Re: Compiled Script vs. compiled script
Re: Compiled Script vs. compiled script
- Subject: Re: Compiled Script vs. compiled script
- From: Christopher Nebel <email@hidden>
- Date: Sun, 2 Mar 2003 13:05:41 -0800
On Sunday, March 2, 2003, at 12:39 PM, Rob Jorgensen wrote:
At 11:43 AM -0800 3/2/03, Christopher Nebel wrote:
In Script Editor 2 ... you have "compiled script" and "script
document", but that's a different problem.
However, Paul is incorrect: there is no difference between "Compiled
Script" and "compiled script". The idea that one does resource-fork
and one does data-fork is a myth, which I think got started as a
random guess from someone trying to explain why the heck there were
two items in the first place.
In fact, Script Editor 1.9 saves all new scripts as data-fork;
existing scripts are saved as whatever they were. (I.e., open a
resource-fork script, save it; it's still a resource-fork script.)
Prior to 1.9, all scripts are saved as resource-fork.

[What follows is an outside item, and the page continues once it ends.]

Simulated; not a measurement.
{"formula": "Mg4AuIn2", "space_group": "I4/mmm", "property": "plasma frequency and Fermi velocity", "method": {"name": "r²SCAN", "program": "The DFT code and BoltzTraP2 26.3.1", "known_error": "In our tests on 28 metals, its plasma frequencies missed the measured ones by 13% in the median and were mostly too high, most of all in the magnets Fe and FeSn, at 1.7 and 2.6 times the measured."}, "notes": ["BoltzTraP2 interpolated the bands from 338 irreducible k-points. The sums over the Fermi surface are at 300 K, without spin–orbit coupling. The plasma frequency is Drude's, unscreened. All electrons are taken to have one mean free path λ, which isn't calculated. Correlations that make electrons heavier are left out."], "values": {"plasma_frequency_eV": 6.76, "rms_fermi_velocity_1e5_m_per_s": 11.4, "resistivity_times_mean_free_path_1e-16_ohm_m2": 13.0, "lowest_plasma_frequency_eV": 5.36, "highest_plasma_frequency_eV": 7.35, "resistivity_times_mean_free_path_along_best_axis_1e-16_ohm_m2": 11.1, "resistivity_times_mean_free_path_along_worst_axis_1e-16_ohm_m2": 19.5}, "structure": {"cell": {"a": 4.58, "c": 14.794}, "sites": [["Mg", "8g", 0, 0.5, 0.1034], ["Au", "2a", 0, 0, 0], ["In", "4e", 0, 0, 0.2524]], "relaxed_in": "r²SCAN", "starting_structure": "a calculated one from the Alexandria database"}, "ground_state": {"method": "r²SCAN", "program": "dft", "energy_above_hull_meV_per_atom": 9, "magnetic_order": "none"}, "notes_on_the_results": {"notes": ["The plasma frequency is 7.35 eV in the ab plane and 5.36 along c, with a root mean square of 6.76. On their own k-mesh, these sums have 0.30 states per eV and atom at the Fermi level.", "The resistivity times λ is 11.1 × 10⁻¹⁶ Ω m² in the ab plane and 19.5 along c, with a harmonic mean of 13.0."]}, "run_times": {"this_property": ["r²SCAN single point with band energies, 2 runs (7 atoms, 288 k-points): 13 s (bands at 60 k-points) and 16 s (bands at 153 k-points) on 4 vCPUs (AMD EPYC).", "r²SCAN single point with band energies, 3 runs (7 atoms, 288 k-points): from 9 s (bands at 338 k-points) to 11 s (bands at 320 k-points) on 16 vCPUs (AMD EPYC), summing to 30 s.", "BoltzTraP2, band interpolation and Boltzmann transport, 3 runs (7 atoms, 5 bands): from 8 s (338 irreducible k-points) to 14 s (60 irreducible k-points) on 4 vCPUs (AMD EPYC), summing to 34 s.", "Together these used 12 vCPU-minutes."]}}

Thanks for the clarification Chris. Now, what's the difference between
"compiled script" and "script document" in Script Editor 2? :P
Surrounded by comedians, I tell you. :P
"compiled script" is the same as "compiled script" in Script Editor
1.9. (I.e., nominally a data-fork script, but it'll adapt to existing
files.) "script document" is a bundled script document; it's like the
difference between .rtf and .rtfd in TextEdit. We'll come up with
something more comprehensible for 2.0 final.